Anna Titova and Dmitry Titov
Joy is my basic emotion, my basic feeling of life. It's like a tuning fork in life. When I'm happy, everything around me gives me happines. As soon as the feeling of joy goes away, I know that I need to recall it.
I have the joy of sadness. I am happy that I can be sad, be nervous, be afraid. It probably comes from my childhood. I've been like this for as long as I can remember myself. I have a global responsibility to humanity. If I talk about myself as a part of society, I feel very responsible. For example, I sometimes take a responsibility on smiling in Moscow. This is my mission today: to go and smile. If not me, then who? I sometimes feel a responsibility in my body to be happy! If you got this life as a gift, then be kind and enjoy it! Everything else doesn't matter
One day my father and I were working in the apiary . A dark indigo autumn night. An incredible number of stars. I was standing by the fence.
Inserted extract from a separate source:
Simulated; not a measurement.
{"formula": "Y2MnCo3Ge4", "space_group": "P-4m2", "property": "electric field gradients and quadrupole couplings", "method": {"name": "r²SCAN", "program": "dft", "known_error": "In our tests on 74 crystals, none a known magnet or with a U, 83 quadrupole couplings lay typically 10% from the measured ones, but small ones can be far off, and in four salts with nearly degenerate d orbitals Fe's Mössbauer splittings were mostly 1.6 to 3 times too large."}, "notes": ["The gradients are for atoms at rest. Vzz is the tensor's principal value of largest size. A coupling is the size of eQVzz/h, for the isotope's tabulated quadrupole moment Q (Stone, IAEA, INDC(NDS)-0833, 2021). A site's number counts its element's sites in the structure's order.", "The gradients are those of the magnetic state, whose order, uneven filling of the orbitals or slight distortion can give a site a gradient or an asymmetry that the structure's symmetry forbids. Where it makes a site's atoms differ, the largest is given. An NQR line leaves out the hyperfine field of that order, which would split it.", "The remaining notes are on the crystal's structure and ground state.", "r²SCAN puts the magnetic metals Cr, Fe and Co too low in energy beside many of their compounds, so one that has been made can seem unstable, most of all where that element is among its competing phases.", "r²SCAN can give a metal moments that are too large, or that the real one lacks, and can choose the wrong order."], "caution": "Some of these results are doubtful; see the notes after them.", "structure": {"cell": {"a": 4.021, "c": 10.103}, "sites": [["Y", "2g", 0, 0.5, 0.2648], ["Mn", "1a", 0, 0, 0], ["Co", "1b", 0.5, 0.5, 0], ["Co", "2g", 0, 0.5, 0.6197], ["Ge", "1c", 0.5, 0.5, 0.5], ["Ge", "1d", 0, 0, 0.5], ["Ge", "2g", 0, 0.5, 0.8483]], "relaxed_in": "r²SCAN", "starting_structure": "a calculated one from the Alexandria database"}, "values": {"sites": {"Y": {"Vzz_1e21_V_per_m2": 2.69, "asymmetry": 0.2}, "Mn": {"Vzz_1e21_V_per_m2": 0.33, "asymmetry": 0.0, "isotope": "55Mn", "quadrupole_coupling_size_MHz": 2.62, "highest_NQR_line_MHz": 0.786}, "Co1": {"Vzz_1e21_V_per_m2": -3.92, "asymmetry": 0.0, "Vzz_axis": "along c", "isotope": "59Co", "quadrupole_coupling_size_MHz": 39.8, "highest_NQR_line_MHz": 8.52}, "Co2": {"Vzz_1e21_V_per_m2": -1.01, "asymmetry": 0.22, "Vzz_axis": "along c (towards a neighbouring Ge)", "isotope": "59Co", "quadrupole_coupling_size_MHz": 10.3, "highest_NQR_line_MHz": 2.19}, "Ge1": {"Vzz_1e21_V_per_m2": -6.46, "asymmetry": 0.0, "isotope": "73Ge", "quadrupole_coupling_size_MHz": 30.6, "highest_NQR_line_MHz": 5.1}, "Ge2": {"Vzz_1e21_V_per_m2": -6.34, "asymmetry": 0.0, "isotope": "73Ge", "quadrupole_coupling_size_MHz": 30.0, "highest_NQR_line_MHz": 5.01}, "Ge3": {"Vzz_1e21_V_per_m2": 2.99, "asymmetry": 0.67, "isotope": "73Ge", "quadrupole_coupling_size_MHz": 14.2, "highest_NQR_line_MHz": 2.27}}}, "ground_state": {"method": "r²SCAN", "program": "dft", "energy_above_hull_meV_per_atom": 58, "magnetic_order": "antiferromagnetic"}, "notes_on_the_results": {"notes": ["By Löwdin's projections, Co1's d orbitals hold 7.77 electrons, and dxy + dx²−y² − (dxz + dyz)/2 − dz² is −0.15, with z along the axis of Vzz; Co2's d orbitals hold 8.05 electrons, and dxy + dx²−y² − (dxz + dyz)/2 − dz² is −0.03, with z along the axis of Vzz. These counts move charge from anions to cations, so they compare only between sites with like neighbours, and to about 0.03 electron. A positive imbalance makes Vzz more positive, but uneven p orbitals, which aren't counted, often outweigh it.", "At Y, Mn, Ge1, Ge2 and Ge3, a coarser mesh of k-points may change the gradient by up to a quarter, or by 0.04 × 10²¹ V/m² where it is small."]}, "run_times": {"this_property": ["r²SCAN single point with electric field gradients, 2 runs (20 atoms, spin-polarised): 70 s (288 k-points) and 99 s (576 k-points) on 16 vCPUs (AMD EPYC).", "r²SCAN single point (20 atoms, 288 k-points, spin-polarised): 83 s on 16 vCPUs (AMD EPYC).", "Together these used 67 vCPU-minutes."]}}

And I remember my father coming up to me, and I said a lot of warm words to him - all of them that were born in me at that moment. We hugged and stood there for a long time. I think we even cried. Then I went to Petersburg. Just twenty days later, he burned in a fire
When I was flying from St. Petersburg to Saratov, I asked the stewardess to bring a glass of vodka. It was possible in business class. A priest was sitting in the next seat. I imagined that I was in the sky, and my father was looking at me. Suddenly I thought: "what does he want me to look like? Broken, crying in grief and sadness? – No, of course not!» And I gave that glass of vodka back to the stewardess.